### EXERCISE BRIEF
According to the text below on planning multi-session events, what two things do early sessions typically need to create?

### DOCUMENT TEXT
[Start of section]

Research on adult learning, particularly the work of Jack Mezirow on transformative learning, offers a useful frame for understanding what multi-session plans need to achieve. Mezirow’s research demonstrates that significant shifts in understanding, the kind that change how people see their situation and what they believe is possible within it, do not happen in a single moment of insight. They develop through a process of disorienting experience, critical reflection, dialogue with others, and the gradual revision of meaning structures over time. A multi-session series, when designed well, creates the conditions for this kind of learning to develop across its arc rather than being compressed into any single session.
This has direct implications for how sessions are sequenced. Early sessions typically need to create orientation and safety: helping participants understand the purpose of the work, building enough trust for honest contribution, and establishing the shared language and reference points that later sessions will depend on. Middle sessions carry the more challenging work: the harder conversations, the examination of assumptions, the exploration of territory that single events rarely reach because the relational foundation has not yet been established. Later sessions integrate and commit: connecting the learning of the arc to the specific decisions and changes that participants will carry back into their organisations.
A good event plan also needs to account honestly for the energy requirements of each phase. Groups engaged in extended work together go through cycles of enthusiasm, consolidation and sometimes doubt. A plan that maintains the same intensity and demand across all sessions ignores these natural rhythms and risks exhausting participants before the most important work can be done. Building variation into the plan, alternating between more and less demanding sessions, between expansive exploration and focused decision, between individual reflection and collective commitment, keeps the group resourced enough to go deep when depth is needed.
Finally, a good plan is built with the people who will experience it rather than for them. Involving a small group of participants or stakeholders in shaping the arc of the work, not in designing individual sessions but in testing whether the overall logic feels right, tends to produce plans that are both more accurate and more owned. People who have had a hand in shaping the journey enter it with a different quality of commitment than those who receive a finalised schedule.
Seven practices that help me develop event plans for multi-session work
- I design the arc before I design the sessions. Before thinking about activities or methods, I work out the narrative logic of the whole: what shifts in understanding or capacity the series needs to produce, how trust and complexity need to build across the sessions, and what the group needs to have experienced by the final session to be ready for what it is being asked to commit to.
- I sequence sessions to create the conditions for each subsequent one. I ask of each session: what does this make possible that was not possible before? If I cannot answer this question clearly, the session may not be earning its place in the arc.
- I build variation into the energy requirements across the plan. I alternate between more and less demanding sessions, and I protect time for integration and consolidation between periods of more intensive exploration. Groups need to breathe as well as to stretch.
- I plan for adaptation points explicitly. At natural transition points in the series, typically after the third and two-thirds through the engagement, I build in a more formal review of the design. This creates a deliberate pause to look at the whole arc and ask whether the remaining sessions are still the right response to what the group and the organisation now need.
- I involve participants or stakeholders in testing the logic of the plan. I share the arc, not the detailed session designs, with a small group who can tell me whether the overall sequence makes sense and whether anything important has been missed. Their corrections are almost always worth the time they take.

[End of section]

### DATA EXTRACTS
[Start of section]

Al 9.194 10.713 21.699
Al 3.065 6.194 22.326
Al 7.152 6.195 22.328
Al 7.152 12.649 22.322
Al 11.238 12.652 22.322
Al 1.023 1.676 22.955
Al 5.106 1.676 22.955
Sc 5.109 8.132 23.003
Sc 9.196 8.132 23.003
Al 3.065 3.627 23.627
Al 7.152 3.627 23.625
Al 7.152 10.074 23.651
Al 11.239 10.072 23.653
Al 5.109 5.561 24.324
Al 9.194 5.561 24.324
Sc 5.108 12.029 24.259
Sc 9.196 12.028 24.258
Al 3.066 1.022 24.886
Al 7.152 1.022 24.886
Al 3.066 7.454 24.944
Al 7.153 7.455 24.943
Sc 1.021 2.964 25.491
Sc 5.108 2.963 25.491
Al 5.108 9.482 25.594
Al 9.195 9.482 25.594
Al 7.151 11.4 26.23
Al 11.237 11.4 26.23
Al 3.065 4.859 26.343
Al 7.152 4.86 26.343
Al 1.022 0.446 26.901
Al 5.109 0.446 26.902
Sc 5.109 6.898 26.945
Sc 9.194 6.899 26.944

A periodic cell (Al132SSc43), relaxed in r2SCAN with the first 24 atoms held:
176
Lattice="8.1732 0 0 4.0866 12.923 0 0 0 29.1493" pbc="T T T"
Al 3.065 8.679 0.652
Al 7.152 8.679 0.652
Al 3.065 2.18 0.864
Al 7.152 2.18 0.864
Al 1.022 0.281 1.239
Al 5.108 0.281 1.239
Al 5.108 6.674 1.205
Al 9.195 6.674 1.205
Al 3.065 4.714 1.862
Al 7.152 4.714 1.862
Sc 7.152 11.267 1.947
Sc 11.238 11.267 1.947
Al 3.065 8.885 27.265
Al 7.152 8.885 27.265
Al 3.065 2.257 27.366
Al 7.152 2.257 27.366
Sc 5.108 10.694 28.375
Sc 9.195 10.694 28.375
Al 7.152 12.734 28.604
Al 11.238 12.734 28.604
Sc 5.108 3.984 28.725
Sc 9.195 3.984 28.725
Al 3.065 6.12 28.768
Al 7.152 6.12 28.768
Al 5.107 9.314 2.427
Al 9.195 9.314 2.429
Al 1.024 2.918 2.5
Al 5.107 2.919 2.5
Sc 3.065 7.362 3.215
Sc 7.152 7.363 3.204
Al 3.066 0.922 3.253
Al 7.151 0.921 3.251
Al 5.11 5.433 3.843
Al 9.191 5.433 3.843
Al 5.107 11.911 3.847
Al 9.194 11.911 3.848
Sc 3.065 3.523 4.54
Sc 7.152 3.516 4.529
Al 7.151 9.954 4.484
Al 11.238 9.956 4.48
Al 1.021 1.566 5.146
Al 5.11 1.567 5.146
Al 5.112 8.022 5.137
Al 9.191 8.022 5.137
Al 3.065 6.092 5.806
Al 7.151 6.086 5.795
Sc 11.237 12.546 5.784
Sc 7.151 12.55 5.782
Al 5.109 10.606 6.431
Al 9.193 10.606 6.43
Al 5.113 4.15 6.456
Al 9.19 4.152 6.456
Al 3.064 2.204 7.106
Al 7.151 2.201 7.101
Sc 3.064 8.677 7.083
Sc 7.151 8.66 7.11
Al 1.017 0.282 7.733
Al 5.111 0.282 7.734
Al 5.118 6.721 7.729
Al 9.183 6.721 7.73
Sc 3.063 4.78 8.385
Sc 7.15 4.767 8.385
Al 7.15 11.268 8.354
Al 11.237 11.258 8.377
Al 5.1 9.292 9.037
Al 9.199 9.292 9.038
Al 1.02 2.859 9.061
Al 5.106 2.86 9.061
Al 3.064 7.304 9.643
Sc 3.063 0.91 9.67
Sc 7.15 0.924 9.689
Al 7.15 7.332 9.692
Al 5.099 5.451 10.349
Al 9.2 5.451 10.35
Al 5.095 11.932 10.307
Al 9.204 11.932 10.306
Sc 11.236 9.946 10.921
Sc 7.149 10.024 10.867
Al 3.063 3.512 11.008
Al 7.149 3.466 11.036
Al 1.032 1.573 11.664
Al 5.095 1.574 11.665
Al 5.342 8.069 11.744
Al 8.956 8.071 11.743
S 3.06 7.529 12.126
Al 7.15 12.527 12.311
Al 11.236 12.481 12.333
Sc 7.149 5.991 12.371
Al 5.004 4.16 12.706
Al 9.295 4.16 12.705
Al 5.141 10.7 12.811
Al 9.159 10.702 12.811
Sc 3.063 2.223 13.81
Sc 7.15 2.25 13.795
Al 1.022 0.2 14.035
Al 5.104 0.2 14.035
Al 5.05 6.704 14.176
Al 9.253 6.704 14.174
Sc 7.15 8.846 14.151
Sc 3.063 8.983 14.25
Al 5.101 4.213 15.263
Al 9.204 4.212 15.263
Al 5.129 10.729 15.464
Al 9.169 10.729 15.463
Al 7.152 6.252 15.81
Al 11.238 12.621 15.805
Al 7.152 12.653 15.831
Al 3.066 6.256 15.859
Al 5.125 8.181 16.447
Al 9.179 8.181 16.446
Sc 1.016 1.641 16.539
Sc 5.115 1.641 16.539
Al 3.066 3.595 17.041
Al 7.152 3.606 17.008
Al 7.15 9.991 17.109
Al 11.236 9.993 17.095
Sc 5.115 5.552 17.824
Sc 9.189 5.552 17.824
Al 5.107 11.992 17.846
Al 9.196 11.991 17.846
Al 3.066 1.004 18.441
Al 7.153 1.003 18.439
Al 3.065 7.484 18.437
Al 7.152 7.484 18.453
Al 1.023 2.961 19.083
Al 5.11 2.962 19.083
Sc 5.107 9.403 19.135
Sc 9.195 9.403 19.136
Al 3.065 4.9 19.743
Al 7.151 4.899 19.747
Al 7.151 11.352 19.744
Al 11.238 11.35 19.746
Sc 1.022 0.371 20.375
Sc 5.111 0.371 20.375
Al 5.107 6.834 20.407
Al 9.197 6.834 20.407
Al 3.065 2.317 21.024
Al 7.152 2.318 21.025
Al 3.065 8.769 21.062
Al 7.152 8.768 21.06
Sc 5.108 4.26 21.697
Sc 9.196 4.26 21.698
Al 5.109 10.714 21.697
Al 9.195 10.714 21.698
Al 3.065 6.195 22.332
Al 7.152 6.195 22.333
Al 7.152 12.65 22.319
Al 11.239 12.649 22.319
Al 1.021 1.672 22.954
Al 5.11 1.673 22.954
Sc 5.109 8.134 23.007
Sc 9.195 8.134 23.007
Al 3.065 3.625 23.628
Al 7.152 3.625 23.628
Al 7.152 10.073 23.654
Al 11.239 10.073 23.651
Al 5.108 5.56 24.326
Al 9.195 5.56 24.326
Sc 5.109 12.026 24.258
Sc 9.195 12.027 24.258
Al 3.066 1.02 24.885
Al 7.153 1.02 24.884
Al 3.067 7.455 24.945
Al 7.153 7.453 24.945
Sc 1.022 2.962 25.491
Sc 5.109 2.962 25.491
Al 5.108 9.482 25.595
Al 9.196 9.482 25.595
Al 7.151 11.4 26.23
Al 11.238 11.4 26.23
Al 3.066 4.858 26.345
Al 7.152 4.857 26.344
Al 1.022 0.444 26.901
Al 5.108 0.445 26.901
Sc 5.108 6.898 26.945
Sc 9.195 6.898 26.945

A periodic cell (Al132SSc43), relaxed in r2SCAN with the first 24 atoms held:
176
Lattice="8.1732 0 0 4.0866 12.923 0 0 0 29.1493" pbc="T T T"
Al 3.065 8.679 0.652
Al 7.152 8.679 0.652
Al 3.065 2.18 0.864
Al 7.152 2.18 0.864
Al 1.022 0.281 1.239
Al 5.108 0.281 1.239
Al 5.108 6.674 1.205
Al 9.195 6.674 1.205
Al 3.065 4.714 1.862
Al 7.152 4.714 1.862
Sc 7.152 11.267 1.947
Sc 11.238 11.267 1.947
Al 3.065 8.885 27.265
Al 7.152 8.885 27.265
Al 3.065 2.257 27.366
Al 7.152 2.257 27.366
Sc 5.108 10.694 28.375
Sc 9.195 10.694 28.375
Al 7.152 12.734 28.604
Al 11.238 12.734 28.604
Sc 5.108 3.984 28.725
Sc 9.195 3.984 28.725
Al 3.065 6.12 28.768
Al 7.152 6.12 28.768
Al 5.108 9.315 2.432
Al 9.195 9.315 2.432
Al 1.022 2.923 2.503
Al 5.109 2.924 2.503
Sc 3.065 7.364 3.217
Sc 7.152 7.363 3.217
Al 3.064 0.925 3.255
Al 7.152 0.925 3.255
Al 5.108 5.437 3.852
Al 9.195 5.437 3.852
Al 5.107 11.916 3.851
Al 9.194 11.915 3.851
Sc 3.065 3.526 4.537
Sc 7.151 3.527 4.537
Al 7.151 9.958 4.49
Al 11.237 9.958 4.49
Al 5.108 8.025 5.147
Al 9.194 8.025 5.147
Al 1.021 1.575 5.153
Al 5.108 1.575 5.152
Al 3.066 6.093 5.814
Al 7.149 6.093 5.814
Sc 7.15 12.556 5.79
Sc 11.237 12.557 5.79
Al 5.107 10.611 6.436
Al 9.194 10.611 6.436
Al 5.108 4.164 6.47
Al 9.194 4.163 6.47
Al 3.064 2.218 7.11
Al 7.149 2.219 7.109
Sc 3.064 8.671 7.107
Sc 7.15 8.671 7.106
Al 1.02 0.283 7.736
Al 5.106 0.284 7.735
Al 5.107 6.736 7.742
Al 9.194 6.735 7.741
Sc 3.064 4.8 8.422
Sc 7.148 4.801 8.423
Al 7.146 11.261 8.37
Al 11.239 11.261 8.37
Al 5.107 9.31 9.043
Al 9.193 9.306 9.043
Al 1.019 2.866 9.064
Al 5.106 2.862 9.068
Sc 3.067 0.912 9.675
Sc 7.146 0.912 9.673
Al 3.064 7.376 9.736
Al 7.149 7.377 9.736
Al 5.106 11.919 10.315
Al 9.193 11.913 10.297
Al 5.106 5.476 10.364
Al 9.192 5.475 10.36
Sc 7.158 9.971 10.914
Sc 11.228 9.971 10.913
Al 3.066 3.462 11.02
Al 7.148 3.462 11.021
Al 1.02 1.56 11.631
Al 5.108 1.537 11.676
Al 5.104 8.062 11.758
Al 9.192 8.082 11.766
Sc 3.064 6.054 12.349
Sc 7.15 6.056 12.348
Al 7.177 12.496 12.308
Al 11.209 12.498 12.306
Al 5.109 4.071 12.723
Al 9.193 4.09 12.711
Al 5.106 10.59 12.768
Al 9.194 10.687 12.815
Sc 3.031 2.241 13.808
Sc 7.185 2.243 13.817
Al 1.018 0.068 13.93
Al 5.106 0.204 14.08
Al 5.107 6.742 14.218
Al 9.194 6.815 14.183
Sc 3.063 8.929 14.152
Sc 7.152 8.931 14.153
Al 5.106 4.158 15.284
Al 9.193 4.21 15.254
Al 5.107 10.756 15.426
S 1.031 1.725 15.505
Al 9.195 10.736 15.469
Al 3.051 6.228 15.793
Al 7.163 6.227 15.793
Al 7.102 12.656 15.882
Al 11.286 12.663 15.885
Al 5.108 8.207 16.437
Al 9.198 8.183 16.442
Sc 5.106 1.612 16.569
Al 7.172 3.542 17.05
Al 3.042 3.541 17.055
Al 7.149 9.985 17.083
Al 11.238 9.986 17.081
Sc 9.195 5.545 17.79
Sc 5.108 5.57 17.804
Al 5.11 12.017 17.83
Al 9.195 11.979 17.857
Al 3.012 1.012 18.384
Al 7.205 1.014 18.382
Al 3.063 7.477 18.42
Al 7.155 7.477 18.42
Al 1.021 2.924 18.996
Al 5.109 2.957 19.071
Sc 5.108 9.378 19.123
Sc 9.195 9.388 19.121
Al 3.059 4.887 19.716
Al 7.158 4.886 19.716
Al 7.145 11.347 19.728
Al 11.245 11.347 19.727
Sc 1.023 0.362 20.374
Sc 5.109 0.363 20.366
Al 5.109 6.824 20.392
Al 9.195 6.82 20.389
Al 3.057 2.311 20.998
Al 7.16 2.31 20.999
Al 3.065 8.762 21.051
Al 7.154 8.761 21.051
Sc 5.109 4.249 21.676
Sc 9.196 4.255 21.687
Al 5.109 10.704 21.683
Al 9.196 10.704 21.687
Al 3.066 6.188 22.32
Al 7.151 6.188 22.32
Al 7.155 12.643 22.303
Al 11.237 12.643 22.302
Al 1.022 1.673 22.941
Al 5.109 1.67 22.943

[End of section]

### ANSWER BOX
Orientation and safety.